Using the video transcript on evaluating a third-order determinant, state which row is used for the expansion of the determinant.

**READING TEXT**
--------------------------------------------------

Question Video: Evaluating a Third-Order Determinant in Upper Triangle Form | Nagwa Question Video: Evaluating a Third-Order Determinant in Upper Triangle Form | Nagwa

Question Video: Evaluating a Third-Order Determinant in Upper Triangle Form Mathematics • First Year of Secondary School

Find the value of |−5, 2, −4 and 0, 5, 0 and 3, 0, 0|.

03:53

Video Transcript

Find the value of the determinant of the matrix negative five, two, negative four, zero, five, zero, three, zero, zero.

So, to solve this problem, what we need to know is that to find the value of the determinant of a three-by-three matrix. We need to find the expansion of the determinant by the first row. So, what does this mean in practice? Well, it means that we take each of the terms in the first row and we multiply it by the corresponding two-by-two matrix determinant. It’s worth noting as well that we multiply each of the terms from the first row by either positive or negative one. And this is determined by a pattern that corresponds to the column number.

--------------------------------------------------

**RECORD EXCERPTS**
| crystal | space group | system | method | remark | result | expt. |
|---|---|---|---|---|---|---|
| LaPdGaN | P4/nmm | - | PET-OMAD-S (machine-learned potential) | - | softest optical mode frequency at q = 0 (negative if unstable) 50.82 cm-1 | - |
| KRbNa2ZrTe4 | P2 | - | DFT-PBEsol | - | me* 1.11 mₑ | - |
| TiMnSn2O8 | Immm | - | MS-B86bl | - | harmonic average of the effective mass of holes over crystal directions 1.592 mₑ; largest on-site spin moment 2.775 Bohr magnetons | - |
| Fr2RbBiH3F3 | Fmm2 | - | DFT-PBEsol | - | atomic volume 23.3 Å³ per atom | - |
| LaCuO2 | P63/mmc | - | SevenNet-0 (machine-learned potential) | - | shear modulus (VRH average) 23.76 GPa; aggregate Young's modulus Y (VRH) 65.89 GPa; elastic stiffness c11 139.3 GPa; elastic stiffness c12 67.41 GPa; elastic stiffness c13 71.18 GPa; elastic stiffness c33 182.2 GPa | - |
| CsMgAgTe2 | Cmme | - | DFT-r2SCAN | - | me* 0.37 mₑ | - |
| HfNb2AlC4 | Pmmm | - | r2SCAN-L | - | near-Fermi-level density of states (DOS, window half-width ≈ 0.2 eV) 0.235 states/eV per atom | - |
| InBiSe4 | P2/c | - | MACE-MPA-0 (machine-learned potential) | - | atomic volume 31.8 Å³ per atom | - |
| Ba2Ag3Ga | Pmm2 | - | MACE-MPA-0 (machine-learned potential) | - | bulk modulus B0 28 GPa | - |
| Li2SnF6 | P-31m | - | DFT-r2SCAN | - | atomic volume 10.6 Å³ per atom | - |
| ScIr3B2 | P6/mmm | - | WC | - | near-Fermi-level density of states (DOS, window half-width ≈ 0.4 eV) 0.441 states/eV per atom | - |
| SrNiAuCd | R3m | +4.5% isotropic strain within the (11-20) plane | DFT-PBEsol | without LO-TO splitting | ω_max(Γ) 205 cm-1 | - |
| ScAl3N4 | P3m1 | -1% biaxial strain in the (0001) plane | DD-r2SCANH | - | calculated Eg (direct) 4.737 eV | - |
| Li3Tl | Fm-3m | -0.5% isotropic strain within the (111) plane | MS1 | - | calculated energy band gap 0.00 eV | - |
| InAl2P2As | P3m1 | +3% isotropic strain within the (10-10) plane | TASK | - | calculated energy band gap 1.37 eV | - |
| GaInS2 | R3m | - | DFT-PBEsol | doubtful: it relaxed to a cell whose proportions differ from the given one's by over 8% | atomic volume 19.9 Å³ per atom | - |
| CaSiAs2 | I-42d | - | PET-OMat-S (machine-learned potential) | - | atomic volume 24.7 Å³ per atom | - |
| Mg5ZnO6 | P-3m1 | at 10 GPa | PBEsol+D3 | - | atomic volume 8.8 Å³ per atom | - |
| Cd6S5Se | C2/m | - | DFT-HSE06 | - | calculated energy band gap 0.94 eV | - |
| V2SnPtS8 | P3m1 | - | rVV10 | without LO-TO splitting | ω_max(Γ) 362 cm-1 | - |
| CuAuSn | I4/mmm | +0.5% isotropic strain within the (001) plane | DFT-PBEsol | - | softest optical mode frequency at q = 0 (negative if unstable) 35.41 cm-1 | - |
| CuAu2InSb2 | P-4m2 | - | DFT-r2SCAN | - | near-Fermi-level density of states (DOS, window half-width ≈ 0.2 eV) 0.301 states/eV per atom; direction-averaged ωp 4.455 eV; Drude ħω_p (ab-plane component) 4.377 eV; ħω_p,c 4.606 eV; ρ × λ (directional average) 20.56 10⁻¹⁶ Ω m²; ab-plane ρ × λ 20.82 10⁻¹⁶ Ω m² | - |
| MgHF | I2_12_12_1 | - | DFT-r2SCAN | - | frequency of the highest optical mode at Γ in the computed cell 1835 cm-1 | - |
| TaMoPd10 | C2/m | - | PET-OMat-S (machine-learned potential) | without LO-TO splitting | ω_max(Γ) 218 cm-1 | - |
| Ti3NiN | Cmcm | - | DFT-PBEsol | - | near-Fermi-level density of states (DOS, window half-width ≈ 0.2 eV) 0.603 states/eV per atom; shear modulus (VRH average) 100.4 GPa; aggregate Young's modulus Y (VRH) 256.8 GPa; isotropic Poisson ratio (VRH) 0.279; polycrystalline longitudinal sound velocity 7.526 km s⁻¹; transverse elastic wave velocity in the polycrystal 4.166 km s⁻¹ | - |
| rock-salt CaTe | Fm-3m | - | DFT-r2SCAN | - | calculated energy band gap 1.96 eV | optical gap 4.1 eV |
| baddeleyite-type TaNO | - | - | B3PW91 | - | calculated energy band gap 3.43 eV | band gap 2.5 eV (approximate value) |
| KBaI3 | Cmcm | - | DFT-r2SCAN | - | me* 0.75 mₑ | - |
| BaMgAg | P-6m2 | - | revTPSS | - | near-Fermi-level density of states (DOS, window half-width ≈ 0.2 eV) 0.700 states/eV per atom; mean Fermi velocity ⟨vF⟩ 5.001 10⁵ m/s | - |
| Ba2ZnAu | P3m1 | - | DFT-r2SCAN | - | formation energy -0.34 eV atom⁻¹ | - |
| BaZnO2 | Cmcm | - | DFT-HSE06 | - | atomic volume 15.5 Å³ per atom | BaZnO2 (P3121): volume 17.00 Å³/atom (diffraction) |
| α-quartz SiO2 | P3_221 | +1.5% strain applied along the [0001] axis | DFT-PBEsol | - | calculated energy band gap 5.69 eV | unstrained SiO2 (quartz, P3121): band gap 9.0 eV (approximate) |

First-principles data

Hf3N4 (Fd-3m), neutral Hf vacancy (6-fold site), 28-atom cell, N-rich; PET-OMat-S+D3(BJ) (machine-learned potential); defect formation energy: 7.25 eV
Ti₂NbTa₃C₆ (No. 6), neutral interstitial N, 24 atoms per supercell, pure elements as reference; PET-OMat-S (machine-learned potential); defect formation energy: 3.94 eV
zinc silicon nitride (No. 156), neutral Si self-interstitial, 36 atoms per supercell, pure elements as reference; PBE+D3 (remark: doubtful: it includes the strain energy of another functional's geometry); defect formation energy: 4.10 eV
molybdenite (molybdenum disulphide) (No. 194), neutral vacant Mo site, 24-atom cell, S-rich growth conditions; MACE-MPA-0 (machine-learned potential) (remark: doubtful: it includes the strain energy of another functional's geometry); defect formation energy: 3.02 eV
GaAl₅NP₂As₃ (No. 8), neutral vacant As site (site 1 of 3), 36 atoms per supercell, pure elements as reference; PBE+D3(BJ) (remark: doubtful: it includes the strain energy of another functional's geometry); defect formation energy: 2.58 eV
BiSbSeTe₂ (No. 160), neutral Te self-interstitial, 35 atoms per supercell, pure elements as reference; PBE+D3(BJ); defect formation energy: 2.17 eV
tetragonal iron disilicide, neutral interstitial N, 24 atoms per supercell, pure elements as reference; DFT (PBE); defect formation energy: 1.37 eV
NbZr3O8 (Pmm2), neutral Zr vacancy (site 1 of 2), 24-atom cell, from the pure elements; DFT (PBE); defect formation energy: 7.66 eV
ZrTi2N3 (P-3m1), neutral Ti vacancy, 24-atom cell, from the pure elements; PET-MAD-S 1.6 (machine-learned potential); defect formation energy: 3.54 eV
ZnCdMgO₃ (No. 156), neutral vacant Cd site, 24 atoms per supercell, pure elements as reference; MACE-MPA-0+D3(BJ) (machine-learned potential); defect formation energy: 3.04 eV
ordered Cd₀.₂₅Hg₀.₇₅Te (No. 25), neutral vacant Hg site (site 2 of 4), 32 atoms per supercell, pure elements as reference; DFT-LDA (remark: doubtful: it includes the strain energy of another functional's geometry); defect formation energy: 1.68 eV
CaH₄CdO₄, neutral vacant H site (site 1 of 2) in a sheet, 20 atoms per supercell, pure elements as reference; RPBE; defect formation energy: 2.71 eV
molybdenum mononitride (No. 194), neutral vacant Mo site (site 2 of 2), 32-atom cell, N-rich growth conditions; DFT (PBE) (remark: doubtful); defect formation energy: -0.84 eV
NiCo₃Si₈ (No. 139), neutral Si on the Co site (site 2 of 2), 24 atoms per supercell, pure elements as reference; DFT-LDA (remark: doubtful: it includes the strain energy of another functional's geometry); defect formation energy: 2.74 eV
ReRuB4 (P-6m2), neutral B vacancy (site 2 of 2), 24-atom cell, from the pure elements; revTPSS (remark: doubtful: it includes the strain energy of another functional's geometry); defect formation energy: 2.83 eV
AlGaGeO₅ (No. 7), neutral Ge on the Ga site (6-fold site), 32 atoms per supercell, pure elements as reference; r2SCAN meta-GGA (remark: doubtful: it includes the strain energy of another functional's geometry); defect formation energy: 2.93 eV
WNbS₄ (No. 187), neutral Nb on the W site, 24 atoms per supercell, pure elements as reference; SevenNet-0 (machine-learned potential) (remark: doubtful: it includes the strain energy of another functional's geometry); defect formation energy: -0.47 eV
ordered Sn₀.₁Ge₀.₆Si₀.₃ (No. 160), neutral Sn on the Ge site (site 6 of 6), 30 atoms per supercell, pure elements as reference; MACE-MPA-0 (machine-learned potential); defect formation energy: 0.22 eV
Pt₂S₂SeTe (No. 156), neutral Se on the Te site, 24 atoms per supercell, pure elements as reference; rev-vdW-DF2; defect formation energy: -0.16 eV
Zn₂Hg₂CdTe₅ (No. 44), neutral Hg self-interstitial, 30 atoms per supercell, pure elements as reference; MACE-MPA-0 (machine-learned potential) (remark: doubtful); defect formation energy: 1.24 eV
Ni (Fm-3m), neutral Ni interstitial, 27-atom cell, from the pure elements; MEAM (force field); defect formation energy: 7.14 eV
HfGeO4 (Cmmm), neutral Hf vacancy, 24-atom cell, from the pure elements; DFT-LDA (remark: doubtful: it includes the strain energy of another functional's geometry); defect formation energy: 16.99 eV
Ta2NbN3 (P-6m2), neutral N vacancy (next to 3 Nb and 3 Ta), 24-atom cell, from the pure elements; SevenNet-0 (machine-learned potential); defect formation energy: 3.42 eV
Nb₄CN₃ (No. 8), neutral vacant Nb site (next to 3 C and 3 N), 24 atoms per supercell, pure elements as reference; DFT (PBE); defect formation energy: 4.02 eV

--------------------------------------------------

**ANSWER SECTION**
The first row.